At the RMIA Conference in Canberra a couple of weeks ago there were several speakers discussing very high-risk environments such as journalism from the front lines of Iraq. One of the keynotes was by Jerry Grayson, a helicopter pilot in the Royal Navy. As well as talk about high-risk environments, he also made a comment at the end of someone else’s presentation that gave me a new insight that is key to understanding how easily poor cultures can be born in organisations. Roughly, he said this:

My most high-risk environment was Kuwait in the first Gulf War. Day one, I felt that everything around me was just crazy. Day two and subsequent days it seemed less crazy. Before long it was my new normal.

While by no means the same, his comments made me reflect on teams under pressure in organisations. They will often find “a way” to get the job done. If the pressure continues, the behaviours chosen continue. Soon the broader culture of the team reflects the new behaviours and becomes the new normal. As staff change over time, new staff come in and are inducted into the new normal. The poor culture is strengthened.

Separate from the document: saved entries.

Cubic FeIrMn2 from first principles

FeIrMn2 was derived from FeCoNi2 (Fm-3m; itself made from Ni3Fe by substitution) by replacing Co by Ir, then replacing Ni by Mn.

How was it computed?
The geometry is from PBE (Quantum ESPRESSO, 45 Ry cutoff) under symmetry constraints. Values from the machine-learned potential SevenNet-0 follow a separate relaxation.

Computing times, on virtual CPUs of a shared server
Method | k-points | One run
PBE (Quantum ESPRESSO) | 12×12×12 | 50 s on 8 CPUs
SevenNet-0 | n/a | under 1 s on 1 CPU
One run is the wall time to compute the 4-atom cell from scratch, at fixed geometry with those k-points, plus any analysis of its bands, orbitals and charges, which differs between methods.

The formation energy's elemental references include antiferromagnetic fcc Mn. The Fermi velocity is from interpolated bands, which at times puts it 10 to 20% too low. The density of states is a broadened average over interpolated bands, and can be 20% or more from the value at the Fermi level itself. Bulk FeIrMn2 was computed with parallel spins. At its relaxed geometry under PBE, one antiparallel start ends about 100 meV per magnetic atom higher, and no other order was tried.

Where are the atoms?
The crystal is cubic (Fm-3m). Its primitive cell in POSCAR format:
FeIrMn2
1.0
0 2.9355 2.9355
2.9355 0 2.9355
2.9355 2.9355 0
Fe Ir Mn
1 1 2
Direct
0 0 0
0.5 0.5 0.5
0.75 0.75 0.75
0.25 0.25 0.25

What is known of its stability?
At 0 K, SevenNet-0 finds no imaginary vibration in a supercell of 32 atoms.

What does the calculation predict?
Property | Method and value
Formation energy (eV/atom) | PBE gives −0.013, SevenNet-0 gives −0.084
Spin moment per atom (μB) | PBE gives 1.77
Volume per atom (Å³) | PBE gives 12.65, SevenNet-0 gives 12.97
Bulk modulus (GPa) | SevenNet-0 gives 196
Density of states at E_F (states/eV per atom) | PBE gives 0.95
Mean Fermi velocity (10⁵ m/s) | PBE gives 3.0

It has no band gap in PBE, and the states at the Fermi level are mainly Mn d, Fe d and Ir d.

Then one day, someone finds out about the way you have been getting things done and points out the poor behaviour. Everyone starts looking for someone to blame.

While the team made its own choices, the pressure they felt under was the driver. So, senior leaders in organisations: be careful what you wish for. Better still, while you want to keep the pressure on, make sure you are constantly reinforcing the values of your organisation. Pressure is good but not at the expense of values.